A busier film that Miller's previous low-key effort, The Ballad of Jack and Rose, The Private Lives of Pippa Lee still lacks a strong narrative thrust, but its ramshackle cabal of well-written characters that inhabit Pippa's life are interesting enough to keep the plotless narrative ticking over. Wright Penn hasn't inhabited a character this well since her turn in She's So Lovely – it's such a shame she doesn't star in more films. Adding to the impressive cast is an underused Julianne Moore, playing Pippa's aunt's lesbian lover, and a fun Winona Ryder as Pippa's friend caught in a loveless marriage. Even Reeves is fine. The two standouts are Bello and Lively, though. Their believable sparring matches ignite the quiet proceedings, giving the film a much-needed energy.
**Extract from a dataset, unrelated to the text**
Calculated properties

Calculations on cubic OSZr with DFT-HSE06 yield a calculated minimum direct energy gap of 4.24 eV and a calculated band-gap energy (incl. SOC) of 3.47 eV. With DFT-HSE06, we obtain for Gd3InO6 (R-3) (remark: without scattering by spins) an a-axis lattice thermal conductivity at 300 K (BTE, HSE06) of 10.58 W/m·K, a lattice thermal conductivity along the b axis at 300 K from the Boltzmann transport equation with HSE06 of 10.58 W/m·K, a component of the lattice thermal conductivity tensor along c at 300 K (DFT-HSE06, BTE) of 9.40 W/m·K, a Tr(κL)/3 of the isotope-pure crystal at 300 K from the phonon Boltzmann equation with HSE06 of 10.24 W/m·K and a maximum directional lattice thermal conductivity κ_lat at T = 300 K (BTE with HSE06 force constants) of 10.58 W/m·K. Calculations on AlAu6Cd8 (R-3) with DFT-r2SCAN yield a bulk modulus of 90 GPa. With r2SCAN+rVV10 with independent particles and HSE06's gap, where absorption reaches 1 per μm, we obtain for K2O3Sn2 (I2_13) (gap: HSE06, wavelength: 589, thickness: 500) (remark: by direct transitions alone, 0.05 eV above the indirect gap) a threshold energy hν for an absorption coefficient of 1 per micron of 1.80 eV. Calculations on the (01-12) facet of Ag3O6SbZn2 (R-3c) with DFT-r2SCAN yield a surface energy γ of 0.94 J/m^2. With r2SCAN+rVV10, we obtain for SnP2S6 (R3) a shear modulus of elasticity of 17 GPa and an elastic modulus of 42 GPa. Calculations on Ag2HgSe4Sn (I-4) with HSE06 with spin-orbit coupling yield a HSE06+SOC band gap of 0.34 eV, an energy separation between the VBM and the split-off band in HSE06 of 0.282 eV, a VB-edge spin splitting Δv from HSE06 of 3 meV, a VBM k-linear spin-splitting strength (HSE06+SOC) of 0.20 eV Å, a relative weight of the Rashba component in the HSE06 valence-band-edge spin texture of 0.00 % and a HSE06 VB-edge uniaxial spin fraction of 51 %. Calculations on La4O24Te3Ti5 (P1) with r2SCANh yield a net magnetization of 0.00 μB/atom. Calculations on β-B4CaO7 (temperature: 300, mass of: Ca, mass: 200.6) with Boltzmann equation in r2SCAN, with Ca's mass set to 200.6 yield a κl,avg (300 K, BTE, r2SCAN, mass of one element modified) of 9.25 W/m·K, a maximum directional κL at 300 K from the r2SCAN phonon Boltzmann transport equation with one element's mass modified of 10.46 W/m·K, a κ_lat along the lowest-conductivity axis (T = 300 K, BTE, r²SCAN, mass of one atomic species changed) of 7.00 W/m·K, a r2SCAN-BTE phonon thermal conductivity anisotropy factor (highest/lowest direction) at 300 K after changing the atomic mass of one element of 1.50, a r2SCAN BTE isotope-pure κph at T = 300 K, averaged over directions, with one element assigned a different mass of 9.74 W/m·K and an average phonon linewidth-to-frequency ratio at 300 K from the r2SCAN Boltzmann transport equation with the mass of one element modified of 0.90 %. With r2SCANh, we obtain for monoclinic Nb2O6Sr (remark: without LO-TO splitting) a top zone-centre optical mode of 908 1/cm. With HSE06+D3, we obtain for BiGa2Sb (I-42d) a crystal density of 6.74 g/cm^3 and a formation energy ΔEcp relative to the most competing phases of 20 meV per atom. Calculations on Co2Gd (Fd-3m) with DFT-r2SCAN yield a formation enthalpy of -0.08 eV atom⁻¹. In experiments on Cd2ClP3 (Cc), the volume is 22.13 Å³/atom (diffraction). Calculations on Cd2ClP3 (C2/c) with DFT-HSE06 yield an atomic volume of 22.9 Å³/atom. Calculations on InMg2N (Cmcm) with DFT-r2SCAN yield a formation enthalpy of -0.56 eV atom⁻¹. In experiments on O4SiZr (I41/amd), the thermal conductivity is 0.0401 W/(cm K) (zircon, single crystal, in the basal plane, 318.7 K, natural crystal with some impurity) and the thermal conductivity is 4.8 W/(m K) (zircon, along c, 298 K). Calculations on zircon (O4SiZr) with DFT-r2SCAN yield an aa component of the lattice thermal conductivity tensor at 300 K (BTE with r2SCAN force constants) of 20.21 W/m·K, a lattice contribution to the thermal conductivity along b at 300 K (Boltzmann transport, r2SCAN meta-GGA) of 20.21 W/m·K, a κL along c at 300 K (r2SCAN-BTE) of 24.16 W/m·K, a phonon mean free path at 50% cumulative lattice thermal conductivity at 300 K (BTE, r2SCAN) of 54.8 nm, a r2SCAN-BTE orientationally averaged lattice thermal conductivity at 300 K in the isotopically pure limit of 21.94 W/m·K and a Γ_4ph/Γ_total of heat-carrying phonons at 300 K (r2SCAN, BTE) of 4.0 %. With DFT-r2SCAN, we obtain for MgTeO4 (P2/c) a bulk modulus of 141 GPa. With Boltzmann equation in the hybrid HSE06, with O's mass set to 32.1, we obtain for Zn4OS3 (P-43m) (temperature: 300, mass of: O, mass: 32.1) a κC/(κP + κC) at T = 300 K (phonon BTE, HSE06, mass substitution on one element) of 2.12 %, a 4ph share of the total scattering rate of heat-carrying phonons at 300 K (HSE06 phonon BTE, mass substitution on one element) of 13.1 %, a MFP above which phonons carry half of the heat at 300 K (HSE06 Boltzmann transport, mass of one element altered) of 251.5 nm, an a-axis lattice thermal conductivity at 300 K (BTE, HSE06, atomic mass of one element modified) of 16.52 W/m·K, a HSE06 phonon thermal conductivity in the b direction at 300 K from Boltzmann transport theory with one element's mass artificially altered of 16.52 W/m·K and a lattice thermal conductivity along the c axis at 300 K (BTE, HSE06) with the atomic mass of one element altered of 16.52 W/m·K. Calculations on rock-salt PbSe (Fm-3m) with rev-vdW-DF2 yield a net magnetization of 0.00 μB/atom. Calculations on BCo4Tb (P6/mmm) with DFT-r2SCAN yield a bulk modulus of 168 GPa. Calculations on MgSc2O4 (Cmce) with HSE06 with spin-orbit coupling where it matters, averaged at 300 K, over all directions yield an average hole effective mass (HSE06) of 1.89 m_0. With DFT-r2SCAN, we obtain for Ba2Rh2Sn (C2/c) a crystal density of 7.46 g/cm^3, a formation energy ΔEcp relative to the most competing phases of -4 meV per atom, an atomisation energy per atom of 4.14 eV atom⁻¹ and a total density of states (TDOS) at EF of 0.59 per eV per atom. Calculations on Ca3PdSi3 (Cmcm) with DFT-r2SCAN yield a net magnetization of 0.00 μB/atom. Calculations on BaGa6Pd (P4/mmm) with anisotropic Eliashberg theory in PBEsol yield a critical temperature within the anisotropic Migdal–Eliashberg formalism of 0.5 K. Calculations on Bi3O2S3 (I4/mmm) with DFT-r2SCAN yield a formation enthalpy of -0.79 eV atom⁻¹. With HSE06, on the structure from r2SCAN, we obtain for BaF11Y3 (P-1) an ion-clamped dielectric constant from the HSE06 hybrid functional of 2.40. With HSE06+D3, we obtain for N6Zn (P2_1/c) a calculated energy band gap of 5.00 eV. With DFT-r2SCAN, we obtain for the (1 0 2) facet of BiN9 (P-1) a surface energy γ of 0.21 J/m^2. Calculations on orthorhombic FeGaO3 (Pna21) with Boltzmann equation in r2SCAN+U yield a relative contribution of phonon coherences to the lattice thermal conductivity at 300 K (BTE, r2SCAN+U) of 14.35 % and an average phonon linewidth-to-frequency ratio at 300 K from the Boltzmann transport equation with r2SCAN+U of 1.79 %. Calculations on PrSbTe (P4/nmm) with Meep, on r2SCAN+rVV10 yield a wire-grid polarisation extinction ratio for 365 nm light of 29.9 dB and a 365 nm transmittance as a wire-grid polarizer of 65 %. With linear response in r2SCAN, we obtain for C2NTi3 (P-3m1) a λep of 0.32. With DFT-PBEsol, we obtain for Au2Si2Y (I4/mmm) an atomic volume of 18.0 Å³/atom. Calculations on CaCd2Te3 (Cc) with r2SCAN+rVV10 yield a calculated energy band gap of 1.92 eV.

With plot developments and character reveals coming at unexpected times, and the overzealous use of flashbacks (Pippa's past is revealed piecemeal) ...Pippa Lee never finds its rhythm. Like Pippa herself, the film doesn't know what it wants to say or do and feels like a giant back-story to a movie that's about to happen. Maybe this is what Miller is trying to say: it's never too late and you're never too old to start over, start afresh. However, there's probably more going on here than just that.